Not overnight. Not maliciously. But through decisions — policies, votes, habits — that made sense at the time, or at least didn’t feel urgent enough to question.

And that got me thinking about something a lot more personal.

I hate my debt.

But I wasn’t thinking about debt when I got my first credit card. I was thinking about convenience. Flexibility. Maybe even a little bit of freedom. Swipe now, figure it out later. And “later” always felt far away… until it wasn’t.

That’s how most of the things we now complain about get created.

Not through one big mistake — but through a series of small, reasonable choices that compound over time.

You choose convenience over long-term cost. You choose speed over structure. You choose relief over discipline.

And then one day you wake up and say, “How did it get like this?”

Whether it’s personal finance or public policy, the pattern is the same.

We don’t just inherit problems. We participate in them.

And here’s the uncomfortable part — undoing them is harder than creating them.

It’s easy to open a credit card. It’s hard to pay it off.

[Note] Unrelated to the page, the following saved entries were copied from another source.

Relaxed structures: Fm-3m Au(111) on P42/mnm SnO2(110)

12 cells of Au(111) on 4 of SnO2(110), with [3-2-1] along [1-11]; the film is strained by +1.5% and −3.4% in the plane and +1.3% along its normal. The learned potential PET-MAD placed the film on the substrate, for up to three pairs of terminations. DFT then relaxed up to 6 Å on each side of the interface, with the rest of the substrate held and the rest of the film rigid, and the same atoms of each slab alone.

The interface (Au60O96Sn48), relaxed in r2SCAN+rVV10:
204
Lattice="3.2048 6.7203 0 -9.6145 6.7203 0 0 0 44.8" pbc="T T F"
O -0.001 0 6.853
O -6.411 6.721 6.853
O -3.206 6.721 6.853
O -0.001 6.721 6.853
O -1.602 2.111 8.026
O -4.808 4.6 8.024
O -1.603 4.6 8.024
O 1.602 4.6 8.024
Sn -8.012 6.716 8.018
Sn -4.808 6.716 8.018
Sn -1.603 6.716 8.018
Sn 1.602 6.716 8.018
O -8.012 8.831 8.026
O -4.807 8.831 8.026
O -1.602 8.831 8.026
O -4.808 11.32 8.024
Sn -3.206 3.356 8.289
Sn -0.001 3.356 8.289
Sn -6.411 10.076 8.289
Sn -3.206 10.076 8.289
O -6.408 6.716 9.466
O -3.203 6.716 9.466
O 0.001 6.716 9.466
O -6.408 13.437 9.466
O -3.205 3.359 10.282
O -0.001 3.359 10.282
O -6.41 10.08 10.282
O -3.205 10.08 10.282
Sn -6.41 6.718 11.512
Sn -3.205 6.718 11.512
Sn 0 6.718 11.512
Sn 3.205 6.718 11.512
O -1.602 1.313 11.559
Sn -1.603 3.358 11.602
Sn 1.602 3.358 11.602
O -4.807 5.403 11.56
O -1.602 5.403 11.56
O 1.602 5.403 11.56
O -8.012 8.033 11.559
O -4.807 8.033 11.559
O -1.602 8.033 11.559
Sn -4.808 10.078 11.602
Sn -1.603 10.078 11.602
O -4.807 12.123 11.56
O -3.205 3.36 12.858
O 0 3.36 12.858
O -6.41 10.08 12.858
O -3.205 10.08 12.858
O 0 0 13.606
O -6.41 6.72 13.606
O -3.205 6.72 13.606
O 0 6.72 13.606
O -1.602 2.054 14.912
Sn -3.205 3.36 14.912
Sn 0 3.36 14.912
O -4.807 4.666 14.912
O -1.602 4.666 14.912
O 1.602 4.666 14.912
Sn -8.012 6.72 14.912
Sn -4.807 6.72 14.912
Sn -1.602 6.72 14.912
Sn 1.602 6.72 14.912
O -8.012 8.774 14.912
O -4.807 8.774 14.912
O -1.602 8.774 14.912
Sn -6.41 10.08 14.912
Sn -3.205 10.08 14.912
O -4.807 11.386 14.912
O 0 0 16.218
O -6.41 6.72 16.218
O -3.205 6.72 16.218
O 0 6.72 16.218
O -3.205 3.36 16.966
O 0 3.36 16.966
O -6.41 10.08 16.966
O -3.205 10.08 16.966
Sn 0 0 18.273
O -1.602 1.306 18.273
Sn -4.807 3.36 18.273
Sn -1.602 3.36 18.273
Sn 1.602 3.36 18.273
O -4.807 5.414 18.273
O -1.602 5.414 18.273
O 1.602 5.414 18.273
Sn -6.41 6.72 18.273
Sn -3.205 6.72 18.273
Sn 0 6.72 18.273
O -8.012 8.026 18.273
O -4.807 8.026 18.273
O -1.602 8.026 18.273
Sn -4.807 10.08 18.273
O -4.807 12.134 18.273
O -3.205 3.36 19.579
O 0 3.36 19.579
O -6.41 10.08 19.579
O -3.205 10.08 19.579
O 0 0 20.327
O -6.41 6.72 20.327
O -3.205 6.72 20.327
O 0 6.72 20.327
O -1.609 2.048 21.629
Sn -3.212 3.355 21.625
Sn -0.002 3.357 21.619
O -4.811 4.667 21.614
O -1.61 4.664 21.623
O 1.604 4.668 21.627
Sn -8.021 6.719 21.628
Sn -4.809 6.717 21.604
Sn -1.596 6.714 21.627
O -8.009 8.771 21.622
O -4.807 8.767 21.618
O -1.608 8.764 21.623
Sn -6.407 10.08 21.618
Sn -3.205 10.077 21.629
O -4.805 11.387 21.624
Sn 1.6 6.718 21.66
O -6.401 6.702 22.931
O -3.215 6.718 22.932
O -9.603 6.725 22.967
O -0.022 6.71 22.975
O -0.006 3.365 23.647
O -3.238 3.371 23.661
O -6.389 10.062 23.652
O -3.202 10.067 23.671
Sn -0.001 0.032 25.044
O -1.623 1.294 24.967
Sn -1.62 3.349 24.963
O 1.626 5.422 24.983
Sn -6.415 6.697 24.956
Sn -3.221 6.707 24.953
O -7.972 8.013 25.015
Sn -8.002 10.085 24.953
Sn -4.815 10.079 24.995
Sn -1.613 10.052 25.025
O -4.814 5.417 25.079
O -1.64 5.418 25.064
Sn 0.001 6.691 25.054
O -4.822 7.99 25.067
O -1.63 7.982 25.106
O -4.811 12.153 25.057
O 0.009 3.347 26.187
O -3.189 3.322 26.255
O -6.432 10.089 26.253
O -3.238 10.066 26.259
Au -0.03 0.582 27.846
Au 0.45 6.361 27.854
Au -4.505 6.878 28.048
Au -7.146 5.795 28.081
Au -2.152 5.24 28.228
Au -1.911 7.972 28.238
Au -6.972 8.492 28.218
Au -6.684 11.331 28.246
Au -2.491 2.379 28.305
Au 0.202 3.479 28.337
Au -4.821 4.139 28.4
Au -4.241 9.662 28.37
Au 2.13 6.079 30.514
Au -0.789 2.12 30.583
Au -0.496 4.965 30.603
Au -5.632 5.58 30.647
Au -2.951 6.651 30.641
Au -8.049 7.215 30.573
Au -0.235 7.734 30.618
Au -5.338 8.348 30.612
Au -7.735 10.004 30.61
Au -5.059 11.163 30.615
Au -3.149 3.85 30.658
Au -2.616 9.444 30.675
Au 0.851 1.952 32.996
Au -1.552 3.632 32.996
Au 1.118 4.752 32.996
Au -3.956 5.312 32.996
Au -1.285 6.433 32.996
Au -6.36 6.993 32.996
Au 1.385 7.553 32.996
Au -3.689 8.113 32.996
Au -1.018 9.233 32.996
Au -6.093 9.793 32.996
Au -3.422 10.913 32.996
Au -5.825 12.593 32.996
Au -0.134 0.64 35.4
Au -2.537 2.32 35.4
Au 0.134 3.44 35.4
Au -4.941 4 35.4
Au -2.27 5.12 35.4
Au -7.345 5.68 35.4
Au 0.4 6.24 35.4
Au -4.674 6.8 35.4
Au -2.003 7.92 35.4
Au -7.077 8.48 35.4
Au -4.407 9.6 35.4
Au -6.81 11.28 35.4
Au -0.854 2.131 37.867
Au -3.257 3.811 37.867
Au -0.587 4.931 37.867
Au -5.661 5.491 37.867
Au 2.084 6.051 37.867
Au -2.99 6.611 37.867
Au -8.065 7.171 37.867
Au -0.32 7.731 37.867
Au -5.394 8.291 37.867
Au -2.723 9.412 37.867
Au -7.797 9.972 37.867
Au -5.127 11.092 37.867

The strained slab of Fm-3m Au(111) alone (Au60), relaxed in r2SCAN+rVV10:
60
Lattice="3.2048 6.7203 0 -9.6145 6.7203 0 0 0 23.04" pbc="T T F"
Au -0.04 0.701 6.725
Au -2.444 2.381 6.724
Au 0.227 3.501 6.725
Au -4.847 4.061 6.724
Au -2.177 5.181 6.724
Au -7.251 5.741 6.725
Au 0.494 6.301 6.725
Au -4.58 6.861 6.725
Au -1.91 7.981 6.724
Au -6.984 8.541 6.725
Au -4.313 9.661 6.725
Au -6.717 11.342 6.725
Au -0.816 2.155 9.142
Au -3.219 3.835 9.142
Au -0.549 4.955 9.142
Au -5.622 5.516 9.142
Au 2.122 6.075 9.143
Au -2.952 6.636 9.142
Au -8.027 7.195 9.143
Au -0.281 7.755 9.142
Au -5.355 8.315 9.143
Au -2.684 9.436 9.142
Au -7.759 9.995 9.143
Au -5.088 11.115 9.143
Au 0.841 1.95 11.523
Au -1.562 3.63 11.523
Au 1.108 4.75 11.523
Au -3.966 5.31 11.523
Au -1.295 6.43 11.523
Au -6.37 6.99 11.523
Au 1.375 7.55 11.523
Au -3.699 8.11 11.523
Au -1.028 9.23 11.523
Au -6.103 9.79 11.523
Au -3.432 10.911 11.523
Au -5.835 12.591 11.523
Au -0.144 0.638 13.927
Au -2.547 2.318 13.927
Au 0.124 3.438 13.927
Au -4.951 3.998 13.927
Au -2.28 5.118 13.927
Au -7.354 5.678 13.927
Au 0.391 6.238 13.927
Au -4.684 6.798 13.927
Au -2.013 7.918 13.927
Au -7.087 8.478 13.927
Au -4.417 9.598 13.927
Au -6.82 11.278 13.927
Au -0.864 2.129 16.394
Au -3.267 3.809 16.394
Au -0.597 4.929 16.394
Au -5.671 5.489 16.394
Au 2.074 6.049 16.394
Au -3 6.609 16.394
Au -8.075 7.169 16.394
Au -0.33 7.729 16.394
Au -5.404 8.289 16.394
Au -2.733 9.409 16.394
Au -7.807 9.969 16.394
Au -5.137 11.089 16.394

It’s easy to pass a policy. It’s hard to unwind the consequences once systems, incentives, and people’s lives are built around it.

That’s the part no one campaigns on. No one says, “I’m here to slowly fix what we all helped create.” No one says, “This is going to take time, sacrifice, and trade-offs.”

But that’s the truth.

And maybe that’s where the shift has to start — not just with who we vote for, but how we think. Because if we’re honest, the frustration we feel now isn’t just about what’s happening. It’s about what we didn’t think about when things were easier.

So maybe the question isn’t just: Who’s going to fix this?

Maybe the more honest question is: What were we not paying attention to when we had the chance?

I don’t have a clean answer. What I do have is a Sunday, a movie I’ve been meaning to see, and until June 2nd to figure out my ballot. Sometimes stepping away from the noise is the most clarifying thing you can do.

What do you need to step away from this week if only for a brief time to recharge?